Spending reductions? From the same report (in millions):
- 2008 29,569
- 2009 30,853
- 2010 31,562 (proposed)
So where is the 2.2 billion in reductions? Spending from 2009 to 2010 is proposed to increase by $709 million and $1,993 million since 2008.
According to the Spending Affordability Committee 2008 Interim Report released in December, the state of Maryland had 81,582 positions in 2008 and this was reduced to 81,247 positions in 2009. A reduction of 335 positions (0.41%). But wait:
Despite the decline in the number of authorized positions, the committee notes that, exclusive of higher education, there are currently more than 3,340 vacant Executive Branch positions, approximately 523 of which are funded, in the 2009 budget. The higher number of funded vacant positions suggests that many additional workforce needs may be addressed through full utilization and reallocation of existing resources.

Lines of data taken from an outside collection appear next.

First-principles data

PBEsol predicts that Se substituting for P in V3P (Pm-3n) (1 in 8) has a DOS within ~0.4 eV of E_F of 0.681 states/eV per atom.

DFT results

r2SCAN run on low-density amorphous structure of InGaZnO4 at 4.75 grams per cubic centimetre, Zn atom (bonded to 4 O; 3.83 Å from the defect) at interstitial H (charge -1; as H on metal; nearest metals Ga at 1.6 Å, In at 2.6 Å, Zn at 2.7 Å, In at 3.4 Å and Ga at 3.6 Å) (remark: not checked against measurements; a learned potential made the glass; usually not the lowest form at this charge; without the cell's charged background, about 0.2 eV higher per unit of positive charge; with the core hole its sign may differ) finished: ΔEB(Zn 1s, initial state) with respect to the pristine-film Zn average = 0.19 eV, ΔEB(Zn 1s, initial state) with respect to the same site in the defect-free cell = 0.00 eV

Computed values

Compound	Space group	Case	Method	Remark	Calculated band-gap energy [eV]	measured
In5Sb3As2	C2	-	HSE	-	0.26	InAs0.4Sb0.6 (alloy, F-43m): optical gap = 0.1 eV (298 K, approximate composition of gap minimum; may be raised by Moss-Burstein shift, optical absorption)
c-hafnium(IV) nitride	-	biaxial ε∥ = +3%, (110) plane	QSGW	-	2.03	unstrained Hf3N4 (I-43d): band gap = 1.8 eV (at an unstated temperature, by x-ray absorption and emission)
HfPt2S2Se4	No. 164	constrained to the TiPt2S2Se4 lattice	N12-SX	-	0.25	-
Pt2Al	No. 51	biaxial ε∥ = +3%, (001) plane	HSE	-	0.00	-
ordered Hf0.5Zr0.5PtPd2	No. 123	-	GGA-PBEsol	-	0.00	-
post-perovskite MgGeO3	Cmcm	-1% biaxial strain in the (001) plane	r²SCAN	-	3.80	unstrained MgGeO3 (Pbca): optical gap = 5.68 eV (polycrystal, 295 K, diffuse reflectance)
Be2Hf	P6/mmm	+1.5% uniaxial strain along [11-20]	HSE	-	0.00	-
carbon dioxide (CO2)	No. 166	-	r²SCAN+D3(BJ)	-	7.27	-
thiourea (CH4N2S)	No. 26	pressure: 1 GPa	HSE06+D3	-	4.47	-
Sc4Pt2PdNi	No. 166	-	LDA	-	0.00	-
Pt3AgRu4	P2/m	on the lattice of Pt3AgCu4	GGA-PBEsol	-	0.00	-
C3H5AuClN	No. 11	-	GW (G₀W₀@HSE06)	-	6.00	-
Ca2ScNbO6	No. 123	-	MS2	-	1.50	-
Rb2KAg3Sb2	R-3m	-2% biaxial strain in the (10-10) plane	GW (G₀W₀@r²SCAN)	-	1.87	-
Au8Ag3	No. 12	biaxial ε∥ = -3%, (001) plane	HSE	-	0.00	-
Mg4ZnSSe4	P1	-2% uniaxial strain along [001]	DD-RSH-CAM	-	4.08	-
Sc2InSbO6	No. 146	-	LAK	-	2.46	-
Al2SiO5	No. 58	-	HSE	-	6.86	band gap = 9.2 eV (andalusite, 300 K, normal-incidence specular reflectance)
Ru2FeAl	Fm-3m	-1.6% biaxial strain in the (110) plane	r²SCAN	not the ground state	0.00	-
Ni2RuAl4	R3m	-	r²SCAN	-	0.00	-
Pd2NiSb4	No. 166	-	r²SCAN+rVV10	-	0.00	-
SrCO3	R32	-	GGA-PBEsol	-	4.59	-
K3CeAs2S8	No. 14	constrained to the K3CeP2S8 lattice	HSE	-	2.54	-
AuAgF6	No. 149	-	GGA-PBEsol	-	0.52	-
HfTi2Te6	No. 162	-	optB88-vdW	-	0.00	-
tetragonal TiIr	-	-1.6% [001] uniaxial strain	HSE12s+SOC	-	0.00	unstrained TiIr (phase not stated): band gap = 0 eV (a metal, no gap)
HgZn5Se2Te4	P3m1	-	HSE	-	0.76	-
SrAuAs	No. 187	biaxial ε∥ = +2.4%, (0001) plane	HSE03+SOC	-	0.00	-
NaAuTe2	No. 12	ε_biax = +2% in the (001) plane, all other strains zero	r²SCAN	-	0.00	-
ordered Sc3Al0.5Ga0.5O	No. 69	-1% [010] uniaxial strain	GGA-PBEsol	-	0.00	-
Ag2HgGeSe4	No. 31	constrained to the Ag2HgSnSe4 lattice	HSE	-	0.52	-
shandite-type Ni3In2Se2	-	biaxial ε∥ = +2%, (0001) plane	TASK	-	0.00	-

Computed values

orthorhombic LaRh2Cu2B (Cmm2, no. 35) by r²SCAN → volume 15.0 Å³ per atom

crystal & space group & case & method & formation enthalpy [eV] \\
\hline
Ru2CoSn & Fm-3m & neutral Co-on-Sn antisite, 32-atom cell, from the pure elements & PET-OMat-S (machine-learned potential) & 1.42 \\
compound, symmetry, system, functional, result
ordered Zr0.25Ti0.75N, C2/m, under uniaxial strain of +0.75% in the [001] direction, WC, density of states within about 0.2 eV of the Fermi energy 0.404 states/eV per atom; E_strain 0.672 meV per atom; uniaxial stress (tension positive) 2.885 GPa
CuGe2Sn3O6, P4mm, -, GGA-PBE, net magnetization 0.0 μ_B/atom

HSE06@PBE run on ordered SnS1.5Se0.5 (Cm, No. 8), nanosheet, N = 2 layers (remark: doubtful) finished: ionization potential (IP) = 6.98 eV
HSE run on half-Heusler ZrIrAs (110) surface, 4.3 Å thick film finished: ionization potential (IP) = 3.84 eV
GGA-PBEsol run on LuYO4, (010)-cut slab, ≈7-Å-thick layer, indices in the ordered crystal's lattice basis finished: ionization potential (IP) = 4.23 eV
HLE16 run on B2PSb (R3m), (11-20) surface, 6.9 Å film finished: ionization potential (IP) = 6.26 eV
HISS run on Cu2SnCl6 (R3, No. 146), nanosheet, N = 2 layers (remark: doubtful) finished: ionization potential (IP) = 7.56 eV
MGGAC run on ordered Hf0.5Zr0.5S1.5Se0.5 (C2/m, No. 12), nanosheet, N = 3 layers (remark: doubtful) finished: ionization potential (IP) = 6.82 eV
GGA-PBEsol run on ordered In0.25Al0.75As0.75Sb0.25 (010) surface (Cm, No. 8), 6.3 Å thick film finished: ionization potential (IP) = 5.19 eV
r²SCAN run on ZnO (001) surface (Pnma, No. 62), 7.8 Å thick film finished: ionization potential (IP) = 5.43 eV [measured: ZnO (P63mc): ionisation energy 7.82 eV (photothreshold)]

{"compound": "Th4AgSe3", "space_group": "I4/mmm", "method": "r²SCAN+rVV10", "bulk modulus K [GPa]": 100}
{"compound": "Zr3GeO8", "space_group": "I-42m", "method": "r2SCAN", "bulk modulus K [GPa]": 218}
{"compound": "Cr7InBa8F40", "space_group": "P1", "method": "r²SCAN+U", "bulk modulus K [GPa]": 48}
{"compound": "InGa3O6", "space_group": "P-1", "method": "r2SCAN", "bulk modulus K [GPa]": 165}
{"compound": "Cu2ZnGeTeS3", "space_group": "Cm", "method": "r²SCAN+rVV10", "bulk modulus K [GPa]": 76}
{"compound": "strontium perrhenate (SrRe2O8)", "space_group": "P-3m1", "method": "r2SCAN", "bulk modulus K [GPa]": 16}
{"compound": "Ru16MgBa7O48", "space_group": "P31m", "method": "r2SCAN", "bulk modulus K [GPa]": 82}
{"compound": "MoTiZr", "space_group": "Imma", "method": "r2SCAN", "bulk modulus K [GPa]": 146}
{"formula": "SnSi3O8", "sg": "Fmm2", "case": "at 4 GPa", "xc": "DFT (PBE)", "longest distance from O to its first shell of neighbours [Å]": 1.634, "change in volume [%]": -4.300}
{"formula": "ScFeTe3", "sg": "Pm-3m, #221", "xc": "PET-OMat-S (machine-learned potential)", "lowest optical phonon at the zone centre (negative if imaginary) [cm⁻¹]": -166.7}
{"formula": "InAl3P2Sb2", "sg": "R3m, #160", "xc": "r2SCAN meta-GGA", "lattice constant a [Å]": 4.196, "lattice constant c [Å]": 41.09, "density [g/cm³]": 3.985, "mean distance to the nearest neighbour [Å]": 2.485}
{"formula": "MgCdZn2S4", "sg": "P3m1, #156", "case": "+1% (0001) biaxial strain, out-of-plane dimension fixed", "xc": "HSE06@PBE", "calculated smallest direct gap [eV]": 2.855}
{"formula": "InBAsSb", "sg": "R3m, #160", "case": "under 2 GPa pressure", "xc": "DFT (PBE)", "volume [Å³ per atom]": 21}
{"formula": "Sr6N2BiSb", "sg": "Fm-3m, #225", "xc": "DFT (PBE)", "bulk modulus [GPa]": 45}
{"formula": "alpha-quartz GeO2", "sg": "P3221", "case": "+0.75% uniaxial strain along [1-100]", "xc": "WC", "remark": "doubtful", "hole mass (harmonic mean over directions) [m_e]": 9.033}
{"formula": "AlAsO4", "sg": "I-4, #82", "case": "ε_[001] = -3%, uniaxial", "xc": "HSE06@PBE", "calculated smallest direct gap [eV]": 6.418}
Crystal, Symmetry, Case, Theory, Remark, Result, experiment
monoclinic Sn₅Si₃Ge₂, "Cm, no. 8", -, r2SCAN meta-GGA, -, formation energy 0.12 eV/atom, -
tetragonal Zr₈Si, "I4/mmm, no. 139", -, DFT (PBEsol), -, theoretical band gap 0.00 eV, -
tetragonal Ta₅VMo₄, "P4/mmm, no. 123", "(110)-oriented surface, 9.0 Å slab", r2SCAN meta-GGA, -, work function 4.70 eV, -
MnO2, Fd-3m, -, r2SCAN meta-GGA, not the ground state, largest spin moment on one atom 2.711 μB, MnO2 (P42/mnm): ordered moment = 2.34 μB (for Mn)
D019 Ni₃Al, -, "neutral Al-on-Ni antisite, Ni-rich limit, 24-atom supercell", TM, doubtful: it includes the strain energy of another functional's geometry, formation energy 0.77 eV, -
cubic TiTaNbIr, "F-43m, no. 216", "(110)-oriented surface, 8.9 Å slab", HSE06 hybrid DFT, -, work function 4.51 eV, -
orthorhombic TlNiO₃, "Pnma, no. 62", "(001)-oriented surface, 7.8 Å slab", r2SCAN meta-GGA, -, density of states within about 0.2 eV of the Fermi level 0.141 states/eV per atom; spin polarisation near the Fermi level 81.85 %; largest spin moment on one atom 1.017 μB, -
CsCrSe2, R-3m, -, DFT-LDA, -, largest spin moment on one atom 3.442 μB, -
sigma-Ni₂P₂O₇, "P2₁/c, no. 14", "neutral O monovacancy (site 1 of 4), supercell of 44 atoms", r2SCAN meta-GGA, not the ground state, mean outward shift of the defect site's first shell of neighbours -0.395 Å; largest shift of a host atom 0.395 Å, -
WMoSSe3, P21/m, "sheet, 1 layer", rVV10, -, formation energy -0.54 eV/atom, -
hexagonal ZrAuIn, "P6₃/mmc, no. 194", -, SevenNet-0 (machine-learned potential), -, elastic constant C44 7.21 GPa; Poisson's ratio (Hill average) 0.470; longitudinal speed of sound in a polycrystal 3.202 km/s; transverse speed of sound in a polycrystal 0.760 km/s; elastic Debye temperature 93.63 K, -
tetragonal NbRu₅NiAl₅, "I-4m2, no. 119", "neutral Al monovacancy (site 1 of 3), supercell of 24 atoms", r2SCAN meta-GGA, -, density of states within about 0.4 eV of the Fermi level 0.619 states/eV per atom, -
tetragonal Ba₈SbAs₃H₄, "I4mm, no. 107", -, HSE06 hybrid DFT, -, volume 29.5 Å³/atom, -
orthorhombic SrAu₂SnS₄, "I222, no. 23", "(100)-oriented surface, 16.2 Å slab", DFT (PBEsol), -, electron affinity 4.56 eV, -
hexagonal LaCo₂, "P6/mmm, no. 191", -, PBEsol+SOC, -, "density of states within about 0.2 eV of the Fermi level 1.006 states/eV per atom; largest spin moment on one atom 0.769 μB; largest orbital moment on one atom, in size 0.058 μB", -
orthorhombic AgAlSe₂, "Fdd2, no. 43", -, DFT (PBEsol), -, volume 24.1 Å³/atom, AgAlSe2 (I-42d): volume = 23.83 Å³/atom (diffraction)
monoclinic Sn₃Si₅, "Pm, no. 6", "neutral O at an interstitial site, supercell of 32 atoms", HSE06 hybrid DFT, -, theoretical widest gap near the Fermi level 0.828 eV; theoretical gap between filled and empty levels 0.828 eV, -
rhombohedral TiSnPtS₆, "R3, no. 146", "isolated sheet, 2-layer", DFT-LDA, -, cleavage energy 0.29 J/m2, -
VWSn, I4/mmm, "(110) surface, 4.5 Å film", WC, doubtful: it includes the strain energy of another functional's geometry, surface energy 2.05 J/m2, -
tetragonal BaMgAg₂In, "I-4m2, no. 119", -, r2SCAN+SOC, doubtful: it includes the strain energy of another functional's geometry, formation energy -0.30 eV/atom, -
monoclinic YPtSi₂, "P2₁/m, no. 11", -, HSE06 hybrid DFT, -, density of states within about 0.4 eV of the Fermi level 0.271 states/eV per atom, -
rhombohedral PdTe, "R3m, no. 160", "(11-20)-oriented surface, 16.6 Å slab", vdW-DF-cx, -, work function 4.77 eV, -
PdAu, C2/m, "neutral O interstitial, 36-atom cell", DFT (PBEsol), -, density of states within about 0.4 eV of the Fermi level 0.808 states/eV per atom, -
orthorhombic CdHg₃ZnSe₅, "Imm2, no. 44", -, Stillinger-Weber (force field), -, volume 26.9 Å³/atom, -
At the BEEF-vdW level, an intermetallic Sc₃CoZn₂(1 1 0) slab (space group P4/mmm) (film 9.0 angstroms in thickness) shows a magnetic moment per atom of 0.01 Bohr magnetons per atom.
According to r²SCAN, the (10-10) surface of TiPo (space group P63/mmc) (9.7 Å film) has a mean NN distance of 2.759 Å, a slab thickness d between the centres of the outermost atoms of 8.592 Å and a smallest interatomic separation of 2.678 Å.
According to PBEsol, the iridium gallium germanide IrGaGe₂ (space group Cmcm) has an electronic DOS in a window of about ±0.2 eV centered on the Fermi energy of 0.216 states/eV per atom, a polycrystalline shear modulus in the Voigt-Reuss-Hill approximation of 63.75 GPa, a VRH Young's modulus of 166.2 GPa, a ν_VRH of 0.304, a vL (polycrystal) of 4.676 km s⁻¹ and a vt (polycrystal) of 2.483 km s⁻¹.
According to r²SCAN, a neutral Co vacancy (next to 8 Co, 2 Pt and 2 Rh) in RhCo6Pt (space group P4/mmm) (32-atom cell, from the pure elements) has a ΔEf of 1.66 eV.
Calculated properties

NbW2Ge2Si4 in Fmm2 was studied in WC+SOC, where its average DOS within approximately ±0.2 eV of the Fermi level equals 0.288 states/eV per atom.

Are the “hundreds” of positions Gov. O’Malley claims will be eliminated really just not filling these 543 funded positions? The SAC recommends a position cap of 80,247, which if my math is correct would still enable the state to add 2340 employees.
Adding 2K+ employees is not a cut. Adding more than $700 million in spending is not a reduction.
If you have ever wondered how we’ve gotten into this mess, a good history of the State budget system and the Spending Affordability Committee was released by the Cecilia Januszkiewicz and the Free State Foundation in December, Structural Solutions for Maryland’s Structural Deficit: Pathways to Reform, but this may be a topic for a future post.